Dichotomy of Early and Late Phase Implicit Biases Can Provably Induce Grokking
Kaifeng Lyu, Jikai Jin, Zhiyuan Li, Simon S. Du, Jason D. Lee, Wei Hu
TL;DR
The paper investigates grokking, the abrupt generalization improvement observed when training neural nets on tasks such as modular addition. It develops a theory for homogeneous networks trained with large initialization and small weight decay, revealing a two-phase dynamic: an early kernel regime governed by the Neural Tangent Kernel (NTK) leading to a kernel predictor, and a late regime where gradient flow converges to max-margin/min-norm predictors, producing a sharp generalization transition.
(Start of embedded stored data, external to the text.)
First-principles data

formula & space group & case & method & remark & result \\
\hline
hexagonal CoTiAl$_{6}$ & P$\bar{6}$m2 & - & r²SCAN & - & density 3.582 g cm⁻³; mean nearest-neighbour distance 2.502 Å; lattice constant a 4.213 Å; c lattice constant 8.101 Å; average nearest-neighbor distance at the 11-coordinate Ti site 2.730 Å \\
monoclinic Rb$_{2}$PbBr$_{4}$ & C2/m & - & HSE06 & doubtful: it relaxed to a cell whose proportions differ from the given one's by over 8% & calculated VBM–CBM gap 3.76 eV \\
Cs2CrF2I4 & I4/mmm & - & PET-OMat-S (machine-learned potential) & - & V/N 39.7 A^3/atom \\
monoclinic Fe$_{3}$Co$_{2}$Ni$_{7}$ & C2 & +2% (001) biaxial strain, out-of-plane dimension fixed & PBEsol & - & magnetic moment 1.33 μB/atom \\
CaZnSSe & P63mc & - & SCAN & - & V/N 26.8 A^3/atom \\
La4SnPTe2 & P2/m & - & r²SCAN & - & formation energy -1.65 eV/atom \\
tetragonal Ti$_{2}$MnNi$_{2}$CoAl$_{2}$ & P$\bar{4}$m2 & - & r²SCAN & - & calculated VBM–CBM gap 0.00 eV \\
tetragonal Cu$_{3}$AlS$_{4}$ & I$\bar{4}$2m & - & OFR2 & doubtful: it includes the strain energy of another functional's geometry & formation energy -0.59 eV/atom \\
V5Al & C2/m & on the lattice of Cr5Al & r²SCAN & - & density of states within about 0.2 eV of the Fermi energy 1.229 states/eV per atom \\
thiourea (CH4N2S) phase VI & Pnma & - & r2SCAN+D3(BJ) & - & calculated VBM–CBM gap 3.70 eV \\
B2 plutonium monoselenide & - & - & WC & - & magnetic moment 2.96 μB/atom \\
tetragonal AgRuNi$_{2}$C & P4/mmm & - & PBEsol & - & formation energy 0.22 eV/atom \\
monoclinic Zn$_{3}$SeTe$_{2}$ & C2/c & - & r²SCAN & - & formation energy -0.33 eV/atom \\
cubic VCu & Pm$\bar{3}$m & - & rev-vdW-DF2 & - & calculated VBM–CBM gap 0.00 eV \\
orthorhombic Ni$_{3}$Au$_{2}$AgGa$_{2}$ & Amm2 & - & PET-OMat-S (machine-learned potential) & without LO-TO splitting & maximum zone-center phonon frequency (no LO-TO splitting) 220 cm⁻¹ \\
trigonal Tm$_{2}$O$_{2}$Se (thulium oxyselenide) & P$\bar{3}$m1 & - & r²SCAN & doubtful: it includes the strain energy of another functional's geometry & formation energy -3.25 eV/atom \\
DFT results

Ru2Co2NiRh (Pmm2) by optPBE-vdW (remark: doubtful: it includes the strain energy of another functional's geometry) => enthalpy of mixing ΔH_mix from the Pmm2 end members RuCoNi and RuCoRh 5.606 meV atom⁻¹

DFT (PBEsol) predicts that Cd3Hg2Se5 (Imm2) has a G$_{Hill}$ of 14.94 GPa, a Hill-averaged Young's modulus of 40.89 GPa, a Voigt-Reuss-Hill Poisson ratio ν$_{VRH}$ of 0.369, an aggregate compressional wave velocity V$_{P}$ of 3.302 km/s, a v$_{t}$ (polycrystal) of 1.505 km/s and a Debye temperature from elastic constants of 165.3 K.

r2SCAN meta-GGA gives BaBi$_{2}$ (Fd$\bar{3}$m) a density of 8.380 g/cm^3, a ⟨d$_{NN}$⟩ of 3.583 Å, a length of lattice vector a of 9.584 Å and a closest interatomic contact involving bismuth of 3.388 Å.

DFT (PBEsol) predicts that CaTaNbIr3 (I4/mmm) has a N(E) within ~0.4 eV of E$_{F}$ of 0.793 states/eV per atom.

DFT (PBEsol) predicts that Fe5PtZnNi3 (P4mm) has an E$_{form}$ of -0.04 eV/atom.

DFT (PBEsol) gives ZrTiMn$_{2}$Co$_{2}$ (Pc) an atomic volume of 12.8 Å3/atom.

HSE06+D3(BJ) gives alpha-arsenic (+1.5% axial strain in the [11$\bar{2}$0] direction) an atomic volume of 20.3 Å3/atom. Measurements on unstrained As (R-3m) find a volume of 21.33 Å³/atom (78 K, diffraction).

r2SCAN meta-GGA predicts that MnB$_{2}$ (manganese diboride) (P6/mmm) (remark: not the ground state) has a net spin moment of 0.97 μB per atom. When MnB2 (P6/mmm) is measured, the saturation moment per atom is 0.0833 μB (AlB2 type, bulk magnetic measurements).

DFT (PBEsol) gives rock-salt gallium(II) telluride (Fm$\bar{3}$m) (-0.5% axial strain in the [110] direction) a N(E) within ~0.2 eV of E$_{F}$ of 0.386 states/eV per atom, an average v$_{F}$ of 11.77 10⁵ m/s, an E$_{strained}$ − E$_{unstrained}$ of 0.104 meV atom⁻¹ and a longitudinal stress in uniaxial tension (+) or compression (−) of -0.268 GPa.

DFT (PBEsol) gives Eu$_{4}$Sb$_{2}$O (I4/mmm) (biaxial ε$_{∥}$ = +1.6%, (001) plane) a DOS spin polarization near E$_{F}$ of 98.40 %, a largest local spin magnetic moment μ$_{spin}$ of 6.638 μB, an E$_{strained}$ − E$_{unstrained}$ of 4.445 meV atom⁻¹ and a mean in-plane stress σ$_{∥}$ (positive = tensile) of 1.780 GPa.

mBEEF gives TaIr3Al2 (P4/mmm) (at 5 GPa) an atomic volume of 13.6 Å3/atom.

PBEsol+DMFT predicts that LaYMnRh$_{2}$ (Imm2) has a largest screened d-shell local moment in the paramagnetic phase of 3.837 μB and a highest instantaneous on-site magnetic moment of the d electrons of 3.945 μB.

SevenNet-0 (machine-learned potential) predicts that ScTi2FeO6 (R3) has an atomic volume of 11.0 Å3/atom.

Calculated properties

Q: What does LDA give for monoclinic HfO₂?
A: The total energy relative to the CaF₂-type structure is -56.35 meV per atom.

Task: estimate the GGA-PBEsol result for t-ZrO₂.
Answer: total energy relative to the CaF₂-type structure -21.37 meV per atom

Q: What does PET-OMat-S (machine-learned potential) give for RuSi2 (I4/mmm)?
A: The total energy relative to the CaF₂-type structure is 86.67 meV per atom.

Q: What does GGA-PBEsol give for CeO2 (P42/mnm)?
A: The total energy relative to the CaF₂-type structure is 177.1 meV per atom.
We ran LDA on Ni3AgIn8 (#89) (remark: doubtful: it includes the strain energy of another functional's geometry) and found that its ΔH_f is -0.02 eV/atom.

Simulation summary

| Compound | Symmetry | Case | Theory | γ_surf [J m-2] |
|---|---|---|---|---|
| magnesium hafnium oxide MgHf2O5 | No. 63 | (010) facet, 10.3 Å film | r²SCAN | 1.9 |
| barium silver gallium germanide BaAgGaGe2 | No. 119 | (100) facet, 6.9 Å film | r²SCAN | 0.7 |
| rock-salt tin monoarsenide | - | (110) facet, 8.1 Å film | r²SCAN | 0.5 |
| manganese zinc carbide Mn2ZnC | No. 166 | (11-20) facet, 5.6 Å film | GGA-PBEsol | 2.4 |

* AgPt4Sr(111) in F-43m, outermost layer half a plane of Ag, subsurface Pt: DFT (r2SCAN) work function φ 3.91 eV
* Sn4Pt(110) in Ccce, outermost layer Sn, subsurface Sn and Pt: DFT (r2SCAN) work function φ 4.21 eV; vs experimental value: Sn4Pt (orthorhombic Sn4Pt, Ccce): work function = 4.7 eV (film, (010) face, photoemission secondary electron cut-off)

Simulation summary

[PBE0@PBE] Al2AsPO8 in P222, orthorhombic, -1.6% biaxial strain in the (100) plane: calculated direct band gap = 6.358 eV
[r2SCAN] Zr2HfSnTe8, sheet, +1.6% biaxial strain in its plane: average DOS within approximately ±0.2 eV of the Fermi level = 0.276 states/eV per atom
[LDA] CdSi2 in R-3m: V/N = 18.8 Å³ per atom
[PBE] delta′-NbN in P63/mmc, hexagonal, +1.6% biaxial strain in the (0001) plane, other dimensions held: average nearest-neighbor distance = 2.235 angstrom, shortest Nb nearest-neighbour distance = 2.235 angstrom, distance from Nb to its farthest first-shell neighbor = 2.235 angstrom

According to r²SCAN shifted to the HSE06 gap, HoWO4Cl (space group C2/m, No. 12) has a real part of the refractive index for E ∥ b at 589 nm of 1.86, a refractive index at 5° from [001] at a wavelength of 589 nm of 1.96 and a refractive index at 589 nm nearly normal to the bc plane of 1.97.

Calculated properties

Sn4S6TeSe [R3m] by SCAN (remark: doubtful: it includes the strain energy of another functional's geometry) -> mixing energy relative to Sn2S3Se and Sn2S3Te in the R-3m structure 4.188 meV/atom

Computed values

Compound; Symmetry; System; Theory; V/N [A^3/atom]
LiLa2TaO6; P21/c; at 3 GPa; HSE06; 12.6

Computed values

[PBEsol] tetragonal Co2 Hf1 Sn1 (P4/mmm): average DOS within approximately ±0.4 eV of the Fermi level = 0.811 states/eV per atom, spin polarization near the Fermi level = -7.24 %, highest spin moment of any atom = 0.535 Bohr magnetons, E_MAE (easy axis > 0) = 0.059 meV per atom, magneto-crystalline anisotropy energy (MAE) per volume (positive values favour an easy axis) = 0.637 MJ/m³, orbital magnetic moment of the most magnetic element = 0.039 Bohr magnetons
[BEEF-vdW] tetragonal B2 La2 N2 Pd1 Rh1 (P4̄m2): average DOS within approximately ±0.4 eV of the Fermi level = 0.335 states/eV per atom
[r²SCAN] monoclinic Mn1 Ni1 Pd6 S8 (P2/m), +1% uniaxial strain along [100]: average DOS within approximately ±0.4 eV of the Fermi level = 0.255 states/eV per atom, spin polarization near the Fermi level = 2.58 %, highest spin moment of any atom = 3.980 Bohr magnetons, energy difference ΔE with respect to the unstrained lattice = 0.489 meV per atom, applied uniaxial stress (σ > 0 for tension) = 0.959 GPa
[PBEsol] tetragonal platinum monoxide (PtO) (P4₂/m): average DOS within approximately ±0.4 eV of the Fermi level = 0.365 states/eV per atom
[rev-vdW-DF2] hexagonal Mo1 Se8 Ta2 W1 (P6̄m2), +1.6% uniaxial strain along [11-20]: average DOS within approximately ±0.4 eV of the Fermi level = 0.383 states/eV per atom, energy difference ΔE with respect to the unstrained lattice = 2.395 meV per atom, applied uniaxial stress (σ > 0 for tension) = 2.292 GPa
[rev-vdW-DF2] hexagonal S8 Ti7 Zr1 (P6̄m2) (remark: doubtful: the average over energy may be far from the value at the Fermi level itself, and can even change the other way): average DOS within approximately ±0.4 eV of the Fermi level = 0.347 states/eV per atom
[HSE06] ZrMo2SnSe8 (P2/m): average DOS within approximately ±0.4 eV of the Fermi level = 0.210 states/eV per atom
[PBEsol] Zr2TiCo3Cu6 (Cmmm): average DOS within approximately ±0.4 eV of the Fermi level = 0.382 states/eV per atom, ΔE relative to the Fmmm configuration = 0.973 meV per atom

The authors prove precise time-scales and convergence directions for both classification and regression, and provide concrete instantiations (diagonal linear nets for sparse linear classification and an over-parameterized matrix completion model) demonstrating grokking and misgrokking. Their results illuminate how implicit biases at different training phases can generate dramatic changes in test performance and offer guidance for understanding or mitigating grokking in practice. Key insights connect to NTK theory, margin maximization, and low-rank matrix recovery, with implications for the design of initialization, regularization, and training schedules in deep networks.
Abstract
Recent work by Power et al. (2022) highlighted a surprising "grokking" phenomenon in learning arithmetic tasks: a neural net first "memorizes" the training set, resulting in perfect training accuracy but near-random test accuracy, and after training for sufficiently longer, it suddenly transitions to perfect test accuracy. This paper studies the grokking phenomenon in theoretical setups and shows that it can be induced by a dichotomy of early and late phase implicit biases. Specifically, when training homogeneous neural nets with large initialization and small weight decay on both classification and regression tasks, we prove that the training process gets trapped at a solution corresponding to a kernel predictor for a long time, and then a very sharp transition to min-norm/max-margin predictors occurs, leading to a dramatic change in test accuracy.